Ivy League courtesy of Ivy League

Ivy League, a rising hip-hop group from the South Side, is leading the “New School” of hip-hop. And it takes its leadership seriously by taking attendance, keeping its audiences in their seats, and teaching them exactly what they need to know: “[to] read between the lines [and] take [things] outta context.” Ivy League’s inspiration emerges out of concern, as group member Novakane explains, “at a time when the dropout rate of quality emcees is at an all-time high.” Ivy League observes, “Hip-hop is undoubtedly in need of a fresh crop of artists.”

Comprised of three members, Agacee, DJ Illa, and Novakane, Ivy League has been working together since its own college days at Northern Illinois University. Since then, the group has become well-versed and experienced in the growing underground hip-hop scene in Chicago, or as they call it, the “G-O.” Described as having “the most talented artists concentrated in any one city,” Chicago acts as Ivy League’s classroom; the group performs wherever it can, motivated by its love of the city. In fact, Ivy League credits its style to the place where its members grew up–right at 76th and Cornell and Stony Island.

Ivy League’s most recent success, however, happened outside the G-O’s grid. Performing a sold-out concert on MTV’s Sucker Freestyle New Year Show in New York City, Ivy League showcased its proud South Side flavor to the rest of the world. And with the help of their fans’ 102,000 online votes on MTV2.com, the group proved that it’s possible to bring local, underground music to the forefront of the mainstream industry. Introducing itself with its hit, “Jamaican Carl,” Ivy League kept their class’s attention with a tight flow of smart rhymes, compelling beats, and a nice hiss of alliterative “s” noises.

The group’s style is the product of a subtle balance of each member’s hip-hop panache. Mixing Agacee’s “controversial topics and flat out cocky wordplay” with Novakane’s “edgy, more street-oriented flow,” Ivy League puts out a refined sound, but still rough enough to “tap into what’s going on in the ’Hood,” says Novakane. The technical aspect of the group’s work is evident in DJ Illa’s beats; his complex use of sultry cascades of scales played by violins in “Tryin 2 Make It” rounds out Agacee’s urban tone and pulls it all together–consistent with Ivy League’s curriculum vitae of sound.

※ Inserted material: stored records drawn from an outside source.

Relaxed structures from a DFT study of N at the Σ5 (310)[001] symmetric tilt grain boundary in fcc Cu

They can include metastable forms and reference structures, such as a clean host or a free molecule. Learned potentials proposed many of the starting structures, and made any amorphous part.

A periodic cell (Cu160N), relaxed in r2SCAN with the first 24 atoms held:
161
Lattice="7.1513 5.6536 0 -7.1513 5.6536 0 0 0 23.2678" pbc="T T T"
Cu 0.894 0.896 0
Cu -4.469 4.713 0
Cu -0.894 4.713 0
Cu 2.682 4.714 0
Cu -2.682 6.549 0
Cu 0.894 6.549 0
Cu 4.47 6.549 0
Cu -0.894 10.367 0
Cu -2.681 3.13 1.147
Cu 0.894 3.131 1.147
Cu -2.682 8.784 1.147
Cu 0.894 8.784 1.147
Cu -0.894 1.404 1.563
Cu -4.469 7.059 1.563
Cu -0.894 7.058 1.563
Cu 2.682 7.058 1.563
Cu -0.894 1.404 21.704
Cu -4.469 7.059 21.704
Cu -0.894 7.058 21.704
Cu 2.682 7.058 21.704
Cu -2.681 3.13 22.12
Cu 0.894 3.131 22.12
Cu -2.682 8.784 22.12
Cu 0.894 8.784 22.12
Cu -6.257 5.358 2.099
Cu -2.683 5.358 2.095
Cu 0.894 5.36 2.097
Cu 4.471 5.357 2.096
Cu -4.469 3.697 2.702
Cu -0.894 3.7 2.699
Cu 2.683 3.7 2.7
Cu -0.892 9.35 2.7
Cu 0.895 1.959 3.288
Cu -2.683 7.61 3.284
Cu 0.894 7.608 3.289
Cu 4.472 7.61 3.285
Cu -4.47 5.933 3.826
Cu -0.896 5.936 3.824
Cu 2.685 5.935 3.826
Cu 6.26 5.932 3.825
Cu -2.683 4.242 4.384
Cu 0.896 4.248 4.377
Cu 4.474 4.242 4.383
Cu 0.894 9.891 4.388
Cu -0.894 2.547 4.961
Cu 2.687 2.548 4.961
Cu -0.894 8.195 4.965
Cu 2.685 8.195 4.965
Cu 0.895 0.842 5.531
Cu -2.683 6.498 5.529
Cu 0.895 6.497 5.541
Cu 4.475 6.498 5.53
Cu -4.472 4.801 6.085
Cu -0.894 4.816 6.08
Cu 2.688 4.815 6.082
Cu -0.888 10.456 6.087
Cu 0.896 3.125 6.625
Cu -2.679 3.112 6.651
Cu -2.681 8.766 6.653
Cu 0.896 8.755 6.656
Cu -0.893 1.409 7.22
Cu -4.465 7.062 7.218
Cu -0.901 7.071 7.232
Cu 2.696 7.07 7.233
Cu -6.255 5.358 7.799
Cu -2.691 5.374 7.784
Cu 0.897 5.375 7.806
Cu 4.484 5.372 7.786
Cu -4.469 3.685 8.339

The group’s music, influenced by other hip-hop giants like Jay-Z, Run DMC, De La Soul and 8 Ball, is a testament to the its hard academic approach to bringing back a disappearing hip-hop aesthetic. In the group’s use of educative imagery–its name, its owl emblem, and its slogan–Ivy League strives to send a message through their music. In particular, Novakane brings attention to the need for fresh, smart music, explaining, “Education is very important to us and we grew up in a time where hip-hop was fun, but it still said something. We are taking [hip-hop] back to that.” Ivy League describes its sound as “timeless” and only achieved by “putting love” and passion into everything it creates. The group enlightens its listeners by giving critical attention to, as they describe, the “study [of] the art of song making and other genres of music” and not hustling their style for a quick hit. Like building any knowledge of a subject, Ivy League studies the fundamentals and pushes its skills along.

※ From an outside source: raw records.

P -5.167 -8.567 -5.245
N -4.503 -1.399 -5.244
N -6.152 -5.268 -5.031
C -3.383 -1.222 -4.871
S -3.113 -4.721 -4.531
S -1.897 -1.03 -4.389
C -1.599 -4.628 -4.201
N -0.428 -4.491 -3.945
N -5.79 -8.438 -3.815
P -6.968 -5.139 -3.736
N -7.017 -6.316 -2.683
P -6.014 -7.521 -2.579

One interstitial N atom (C16N25P8S16, charge +2, atomic moments summing to 0.7 μB), loosely relaxed in r2SCAN+rVV10:
65
Lattice="-7.2864 -7.7428 -0.0285 -5.6859 1.8054 -9.0576 3.2002 -5.9867 -9.033" pbc="T T T"
N -3.025 -3.56 -16.686
S -5.84 -9.145 -16.455
N -5.056 -5.026 -16.202
P -3.694 -4.443 -15.498
N -2.694 -5.645 -15.246
P -2.887 -6.985 -14.507
N -4.009 -3.54 -14.27
N -8.999 -6.982 -14.029
S -8.036 -10.663 -13.83
C -7.882 -6.834 -13.707
N -5.287 -7.122 -13.6
C -6.544 -10.612 -13.397
N -4.029 -6.784 -13.178
N -5.397 -10.508 -13.043
N -6.148 -2.743 -12.955
S -6.564 -6.238 -12.875
P -4.622 -3.312 -12.864
N -3.17 -9.804 -12.126
N -3.862 -2.078 -12.133
P -3.772 -5.822 -11.768
N -2.185 -5.635 -11.774
N -4.661 -4.55 -11.841
C -2.219 -9.469 -11.456
C -2.958 -1.597 -11.495
C -1.194 -5.291 -11.141
S -9.134 -8.64 -10.698
C -9.257 -4.897 -10.668
S -1.043 -8.934 -10.595
N -4.205 -6.729 -10.515
S 0.112 -4.885 -10.444
C -4.942 -7.64 -10.165
S -7.773 -4.716 -10.244
C -5.716 0.187 -10.179
S -5.843 -8.773 -9.658
S -6.532 -1.052 -9.739
S -3.284 -10.877 -8.555
S -3.717 -3.116 -8.311
C -4.033 -12.115 -8.011
C -4.643 -4.293 -7.912
S -10.118 -6.847 -7.651
S -2.077 -6.849 -7.681
N -5.38 -5.227 -7.679
C -0.558 -6.801 -7.369
C -8.595 -6.739 -7.381
S -0.308 -3.163 -7.274
N -7.399 -6.713 -7.2
C -7.755 -2.601 -6.792
C -6.4 -10.32 -6.515
P -6.054 -6.117 -6.476
N -6.696 -2.219 -6.317
N -5.052 -7.322 -6.246
N -5.436 -9.905 -5.895
N -6.384 -5.178 -5.278
P -5.019 -8.477 -5.215
N -4.738 -1.589 -4.847
S -3.081 -4.912 -4.688
C -3.554 -1.349 -4.676
S -2.055 -1.137 -4.395
C -1.603 -4.744 -4.252
P -7.066 -5.092 -3.878
N -5.592 -8.414 -3.785
N -7.123 -6.353 -2.943
P -6.054 -7.45 -2.62
N -4.735 -6.774 -1.914
N -6.666 -8.376 -1.425

One interstitial N atom (C16N25P8S16, charge -2, atomic moments summing to 0.7 μB), loosely relaxed in r2SCAN+rVV10:
65
Lattice="-7.2864 -7.7428 -0.0285 -5.6859 1.8054 -9.0576 3.2002 -5.9867 -9.033" pbc="T T T"
N -3.116 -3.571 -16.783
P -3.787 -4.466 -15.563
N -2.846 -5.673 -15.327
N -3.896 -8.031 -14.673
N -4.089 -3.456 -14.4
P -2.843 -6.896 -14.31
N -9.346 -7.387 -14.157
C -8.163 -7.253 -13.954
S -7.968 -11.104 -13.871
S -6.625 -7.228 -13.75
C -6.509 -10.863 -13.385
N -5.404 -10.634 -12.968
P -4.643 -3.322 -12.952
N -3.026 -6.544 -12.782
N -3.867 -2.038 -12.27
N -3.218 -9.755 -12.061
N -4.649 -4.538 -11.971
P -3.577 -5.647 -11.67
C -2.914 -1.662 -11.632
C -2.322 -9.319 -11.387
N -10.316 -5.181 -11.003
S -9.003 -8.826 -10.859
C -9.12 -5.204 -10.844
N -2.309 -4.964 -10.846
C -1.119 -4.965 -10.656
S -7.588 -5.149 -10.6
S -1.202 -8.687 -10.509
N -4.256 -6.565 -10.484
S 0.409 -4.897 -10.375
C -5.781 0.172 -10.212
C -4.901 -7.511 -10.121
S -6.668 -1.032 -9.833
S -5.722 -8.72 -9.587
S -3.868 -3.298 -8.69
S -2.987 -11.034 -8.275
C -3.958 -12.196 -7.947
C -5.25 -3.913 -7.858
S -10.046 -7.036 -7.845
S -2.233 -6.565 -7.589
N -5.332 -5.225 -7.617
N -6.043 -2.922 -7.525
C -8.572 -6.826 -7.371
C -0.698 -6.651 -7.374
S -0.79 -3.006 -7.406
S -8.567 -3.483 -7.331
N 0.497 -6.76 -7.226
N -7.435 -6.749 -6.998
C -7.141 -2.785 -6.737
C -6.869 -10.184 -6.629
P -6.003 -6.061 -6.461
N -5.055 -7.315 -6.196
N -5.92 -9.806 -5.99
N -4.444 -1.455 -5.364
P -5.158 -8.537 -5.25
N -6.318 -5.226 -5.148
C -3.345 -1.261 -4.919
S -3.16 -4.782 -4.589
S -1.896 -1.063 -4.364
C -1.653 -4.678 -4.227
N -0.49 -4.536 -3.944
N -5.81 -8.438 -3.83
P -7.029 -5.111 -3.787
N -7.024 -6.289 -2.74
P -6.049 -7.509 -2.605
N -6.647 -8.428 -1.383

One interstitial S atom (C16N24P8S17, charge -2), loosely relaxed in r2SCAN+rVV10:
65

Take a look at the group’s emblem: an owl sporting a graduation cap, a letterman’s sweater and a thick gold chain. It’s obvious that Ivy League means to symbolize their fierce scholarship in hip-hop with the symbolism of an owl, representing wisdom and unwavering attention to its surroundings. But unlike an owl, whose movements are typically associated with a sustained and nocturnal perch, expect Ivy League to increase its credentials by spreading its wings. Keep an eye out for their established clothing line, Road Scholar, and the group’s upcoming album, “A League of Our Own,” in the early summer; just be prepared to pay a price because, after all, Ivy League’s “tuition is high”–but like all good education, worth the admission.